A den is a snug place to curl up with a book, or a place close friends gather to discuss ideas. The Den was the theme of our second anthology, each story had to include a den of some kind. I asked the other members of the Scribblers' Den if their stories were unique - specially written for the anthology or if they were offshoots from other books involving familiar characters. Here's what they told me.

Jack Tyler
When Bryce [Raffle] announced the second anthology, and offered such a generous lead time to get a story ready, I decided to try my hand. I'm one of those guys who always has the ready quip, the snide remark, the titillating double-entendre, to the point that it is often suggested by people who know me personally that I should write comedy. Here, I thought, was a golden opportunity to try. What could be funny, and involve a den? My mind lit on a couple of con men, Laurel & Hardy types, who decide as their next scam to set themselves up as a sort of Victorian Ghostbusters. Now, what might happen to these guys if they ran into a real ghost?

I'm pretty sure I missed the mark on comedy, but the fish out of water story seems to work well. Did they see a ghost or didn't they? Or were they convinced by the spooky atmosphere and their client's panic? You decide. Brass & Coal was a rejected name I submitted for a writing group I was in a long time ago, and had it handy to recycle. This is the first time these nitwits have appeared on the page, but I can't guarantee it will be the last. We'll have to see how their debut is received...

Alice E. Keyes
My story for Den of Antiquity is the third story with the characters Nanna and Yggdrasil. The first time these two appeared was is a 100-word flash fiction story that is on my blog ( I then used them for the Den's first-anniversary tea party contest of 250 words. These stories were turned into the Den's first ebook (Denizen's of Steam). I felt it was only right to continue writing about Nanna and Yggdrasil for this anthology.

The names come from Norse mythology though more importantly, these are two strong women who antagonize each other. I want their stories to be about small battles each character has internally that are reflected in each other. I'm always surprised by where they take their stories and always look forward to writing a Yggdrasil/Nanna story. They are an adventure for me to write and I hope that adventure comes through in their latest tale.

Neale Green
The Reluctant Vampire was originally intended to be a one-off short story for the Den of Antiquity Anthology. I went into it with the intent of being something totally different from the Daemon series of novels.

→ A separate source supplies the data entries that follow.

Simulation summary

barium rhodium germanide (Ba2Rh2Ge) (No. 15) | r²SCAN | bare Drude plasma energy: 2.62 eV | smallest principal value of unscreened ħω_p: 1.83 eV | lowest plasmon energy: 10.72 eV | solar absorptance α_s (opaque): 49 % | T_lum (film thickness 10 nm): 29 % | width of the hyperbolic region: 0.00 eV
vanadium manganese boride (VMn2B4) (No. 71) | r²SCAN | bare Drude plasma energy: 4.00 eV | smallest principal value of unscreened ħω_p: 3.57 eV | solar absorptance α_s (opaque): 44 % | T_lum (film thickness 10 nm): 21 % | width of the hyperbolic region: 0.00 eV | average interband contribution to Im(ε) in the 800–2500 nm range: 33
strontium yttrium boride (SrYB12) (No. 123) | r²SCAN | bare Drude plasma energy: 3.95 eV | smallest principal value of unscreened ħω_p: 3.22 eV | lowest plasmon energy: 1.53 eV | width of the transparent window on the high-energy side of the plasmon: 0.89 eV | solar absorptance α_s (opaque): 59 % | T_lum (film thickness 10 nm): 81 %
PtCu2Sn4 intermetallic (No. 166) | r²SCAN | bare Drude plasma energy: 6.93 eV | smallest principal value of unscreened ħω_p: 6.53 eV | lowest plasmon energy: 14.29 eV | plasmonic quality factor −ε_1/ε_2 at 633 nm: 0.45 | solar absorptance α_s (opaque): 28 % | T_lum (film thickness 10 nm): 16 %
Y2Pd2B2CN (P4mm) | r²SCAN | bare Drude plasma energy: 4.71 eV | smallest principal value of unscreened ħω_p: 4.45 eV | lowest plasmon energy: 13.20 eV | solar absorptance α_s (opaque): 54 % | T_lum (film thickness 10 nm): 43 % | width of the hyperbolic region: 0.00 eV
calcium rhodium iridium boride (Ca2Rh4IrB4) (No. 69) | r²SCAN | bare Drude plasma energy: 3.57 eV | smallest principal value of unscreened ħω_p: 3.10 eV | lowest plasmon energy: 17.02 eV | plasmonic quality factor −ε_1/ε_2 at 633 nm: 0.01 | solar absorptance α_s (opaque): 49 % | T_lum (film thickness 10 nm): 27 %
Zr2Be2Tl (Cmmm) | r²SCAN | bare Drude plasma energy: 3.39 eV | smallest principal value of unscreened ħω_p: 2.49 eV | lowest plasmon energy: 6.66 eV | solar absorptance α_s (opaque): 46 % | T_lum (film thickness 10 nm): 23 % | width of the hyperbolic region: 0.00 eV
Ca2NiPd3Sb4 (P-4m2) | r²SCAN | bare Drude plasma energy: 4.09 eV | smallest principal value of unscreened ħω_p: 3.40 eV | lowest plasmon energy: 13.71 eV | plasmonic quality factor −ε_1/ε_2 at 633 nm: 0.57 | solar absorptance α_s (opaque): 40 % | T_lum (film thickness 10 nm): 50 %
YGa5 intermetallic (No. 65) | r²SCAN | bare Drude plasma energy: 6.47 eV | smallest principal value of unscreened ħω_p: 5.37 eV | lowest plasmon energy: 13.86 eV | plasmonic quality factor −ε_1/ε_2 at 633 nm: 0.75 | solar absorptance α_s (opaque): 23 % | T_lum (film thickness 10 nm): 10 %
YRh4GaSn2 intermetallic (No. 166) | r²SCAN | bare Drude plasma energy: 4.23 eV | smallest principal value of unscreened ħω_p: 2.84 eV | lowest plasmon energy: 13.66 eV | plasmonic quality factor −ε_1/ε_2 at 633 nm: 0.00 | solar absorptance α_s (opaque): 45 % | T_lum (film thickness 10 nm): 31 %
ScNiRuAl intermetallic (No. 216) | r²SCAN | bare Drude plasma energy: 2.64 eV | lowest plasmon energy: 15.72 eV | plasmonic quality factor −ε_1/ε_2 at 633 nm: 0.00 | solar absorptance α_s (opaque): 44 % | T_lum (film thickness 10 nm): 34 % | average interband contribution to Im(ε) in the 800–2500 nm range: 50
nickel palladium phosphide (Ni5PdP2) (No. 71) | r²SCAN | bare Drude plasma energy: 3.18 eV | smallest principal value of unscreened ħω_p: 2.78 eV | lowest plasmon energy: 19.31 eV | plasmonic quality factor −ε_1/ε_2 at 633 nm: 0.01 | solar absorptance α_s (opaque): 44 % | T_lum (film thickness 10 nm): 26 %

As such, I came up with an idea and knocked it out in a few days, then made a couple of adjustments as people picked up on points that I'd forgotten about some elements of the back story.

Strangely enough, I had people asking whether it was going anywhere and that idea appealed to me, so I took it up where The Reluctant Vampire finished, with the central character heading off to the Americas before he got caught. With that, the story became Strigoi Doresc, or the Unwilling Undead.

While the first chapter was based mostly in London, from 1888 on it moved to New York. The story is a work in progress and other characters will be introduced as it develops, but I was side tracked onto other stories while I waited for inspiration for this story to return.

David Lee Summers
Professor Maravilla invents large, rabbit automata to work as harvesters in The Brazen Shark. He calls them jackalopes because they have large, antler-like antennae that allow them to be controlled remotely. These jackalope harvesters were inspired by seeing stuffed jackalopes at roadside stops when I'd travel across the United States with my family as a kid. For my story, I imagined what would happen if an outlaw got control of one of these harvesters and used it to commit crimes. Of course, Larissa goes on his trail to put a stop to these shenanigans!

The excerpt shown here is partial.